Write down an expression for the total momentum $\mathbf{P}$ and angular momentum $\mathbf{L}$ with respect to an origin $O$ of a system of $n$ point particles of masses $m_{i}$, position vectors (with respect to $O) \mathbf{x}_{i}$, and velocities $\mathbf{v}_{i}, i=1, \ldots, n$.

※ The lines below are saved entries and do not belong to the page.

We ran r2SCAN on an In atom (bonded to 5 O; to 6 O without the defect; 3.93 Å from the defect) at an O vacancy holding one H (charge -1; as H on metal; the missing O was bonded to 2 Ga and 1 Zn; nearest metals Zn at 1.6 Å, Ga at 1.8 Å, Ga at 1.9 Å, Zn at 3.2 Å and In at 3.3 Å) in amorphous InGaZnO4 (remark: not checked against measurements; a learned potential made the glass; it may ionize in a larger cell; metals trap two of the electrons, and in HSE06 such forms are almost never as stable as charge +1; without the cell's charged background, about 0.2 eV higher per unit of positive charge; with the core hole its sign may differ) and found that its initial-state In 1s binding-energy shift (relative to its element's mean in the defect-free film) is 0.33 eV and its initial-state In 1s binding-energy shift (relative to the same atom without the defect) is 0.04 eV.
Calculated properties

formula  space group  system  functional  remark  result  measured
rhombohedral PbSnSSe  R3m  (11-20)-oriented surface, 6.4 Å film  PBE  -  mean NN distance 2.652 Å; slab thickness between the outermost nuclei 4.189 Å; smallest interatomic separation 2.538 Å  -
hexagonal BiTeI (bismuth tellurium iodide)  P6_3mc  -  r2SCAN+D4  -  directional harmonic mean hole mass ⟨1/m_h*⟩⁻¹ 0.808 m0  -
orthorhombic V2NbWO8  Imm2  -  PET-OMat-S (machine-learned potential)  doubtful: it relaxed to a cell whose proportions differ from the given one's by over 8%  Hill-averaged shear modulus G_H 82.31 GPa; aggregate Young's modulus Y (VRH) 217.2 GPa; ω_max(Γ) of the simulation cell 789.4 cm-1  -
rhombohedral Bi2Te3 (dibismuth tritelluride)  R-3m  two-dimensional crystal, 2 layers  PBE  -  ionization energy 4.92 eV  Bi2Te3 (R-3m): ionisation energy 5.3 eV (photoemission threshold)
corundum divanadium trioxide  R-3c  (0001)-oriented surface, 4.7 Å film  PBEsol  doubtful  density of states within about 0.2 eV of the Fermi energy 0.649 states/eV per atom; spin polarization ratio near the Fermi energy 88.25 %; largest atomic spin magnetic moment 1.369 μ_B  -
trigonal TaNbCN  P3m1  neutral vacant Ta site, 36-atom cell  PBE  -  density of states within about 0.4 eV of the Fermi energy 0.525 states/eV per atom  -
tetragonal InGa2PSb2  I-4m2  (100)-oriented surface, 4.3 Å film  PET-OMat-S (machine-learned potential)  -  specific surface energy 0.34 J m⁻²  -
trigonal TiSnS4  P3m1  Bi substituting for Sn, 1 in 4  PBE+D3(BJ)  doubtful: the moment doesn't fit the electron count, so bands are partly filled on this k-mesh  total magnetization of the cell 0.556 μ_B; largest atomic spin magnetic moment 0.065 μ_B  -
monoclinic Ta2Nb4N3  C2/m  -  PBE  -  average distance between Nb and its 3 nearest neighbours 2.171 Å; average distance between Ta and its 3 nearest neighbours 2.158 Å  -
α-germanium  -  (111)-oriented surface, 13.0 Å film, hydrogen-capped  r2SCAN  -  ionization energy 4.54 eV  -
trigonal ordered In0.5Ga0.5N  P3m1  (11-20)-oriented surface, 8.4 Å film  LDA  -  ionization energy 5.76 eV  -
hexagonal Nb3S4  P6_3/m  neutral vacant S site (6-fold site), 28-atom cell  rev-vdW-DF2  -  density of states within about 0.4 eV of the Fermi energy 0.487 states/eV per atom  -
orthorhombic Co3NiSi8  Cmmm  Ge substituting for Si (next to 2 Co and 2 Ni), 6.25% Ge  PBEsol  -  density of states within about 0.4 eV of the Fermi energy 0.268 states/eV per atom  -
α-divanadium pentoxide  -  -  LDA  doubtful: it includes the strain energy of another functional's geometry  formation energy from the elements -2.52 eV per atom  formation enthalpy -380.6 kcal/mol (298 K)
orthorhombic VNbSe4  Cmmm  (100)-oriented surface, 8.7 Å film  PBEsol  doubtful  net magnetic moment μ 0.24 Bohr magnetons per atom  -
trigonal CdHgSSe  P3m1  -  PBEsol  -  formation energy from the elements -0.37 eV per atom  -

DFT results

We ran r2SCAN+rVV10 on Sc3TlN2 (space group No. 194) and found that its net magnetic moment μ is 0.00 μ_B/atom. We ran optB86b-vdW on GdTe3 (space group No. 63) (remark: the magnetic order is undecided) and found that its net magnetic moment μ is 0.00 μ_B/atom. When ZrGeTe (space group No. 129) is calculated with r2SCAN+D4, the net magnetic moment μ is 0.00 μ_B/atom. We ran HSE06 on yttrium scandium gallium garnet (Ga3Sc2Y3O12) and found that its net magnetic moment μ is 0.00 μ_B/atom. We ran HSE06 on La4SrBaO8 (space group No. 26) and found that its net magnetic moment μ is 0.00 μ_B/atom. We ran r2SCAN+rVV10 on Cd3TeSe2 (space group Cmc21) and found that its net magnetic moment μ is 0.00 μ_B/atom. When Cd3AuK (space group No. 63) is calculated with r2SCAN, the net magnetic moment μ is 0.00 μ_B/atom. When CuYOSe (space group No. 129) is calculated with PBE0, the net magnetic moment μ is 0.00 μ_B/atom. We ran r2SCAN on NaCeFe4As4 (space group Cmmm) and found that its net magnetic moment μ is 0.00 μ_B/atom. When AuNiHf (space group No. 62) is calculated with r2SCAN, the net magnetic moment μ is 0.00 μ_B/atom. We ran r2SCAN on MoNb2O8 (space group No. 1) and found that its net magnetic moment μ is 0.00 μ_B/atom. We ran r2SCAN+rVV10 on Y6SbSe4 (space group No. 63) and found that its net magnetic moment μ is 0.00 μ_B/atom. We ran r2SCAN+rVV10 on Cu3Ga3Te4Se2 (space group C2) and found that its net magnetic moment μ is 0.00 μ_B/atom. We ran r2SCAN on Al6TaHf (space group No. 123) and found that its net magnetic moment μ is 0.00 μ_B/atom. When spinel Sn3N4 (space group No. 227) is calculated with r2SCAN, the net magnetic moment μ is 0.00 μ_B/atom. When Ba4SbAsO (space group No. 107) is calculated with r2SCAN+rVV10, the net magnetic moment μ is 0.00 μ_B/atom.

Show that with respect to a new origin $O^{\prime}$ the total momentum $\mathbf{P}^{\prime}$ and total angular momentum $\mathbf{L}^{\prime}$ are given by

$$\mathbf{P}^{\prime}=\mathbf{P}, \quad \mathbf{L}^{\prime}=\mathbf{L}-\mathbf{b} \times \mathbf{P}$$

and hence

$$\mathbf{L}^{\prime} \cdot \mathbf{P}^{\prime}=\mathbf{L} \cdot \mathbf{P},$$

where $\mathbf{b}$ is the constant vector displacement of $O^{\prime}$ with respect to $O$. How does $\mathbf{L} \times \mathbf{P}$ change under change of origin?

Hence show that either

(1) the total momentum vanishes and the total angular momentum is independent of origin, or

(2) by choosing $\mathbf{b}$ in a way that should be specified, the total angular momentum with respect to $O^{\prime}$ can be made parallel to the total momentum.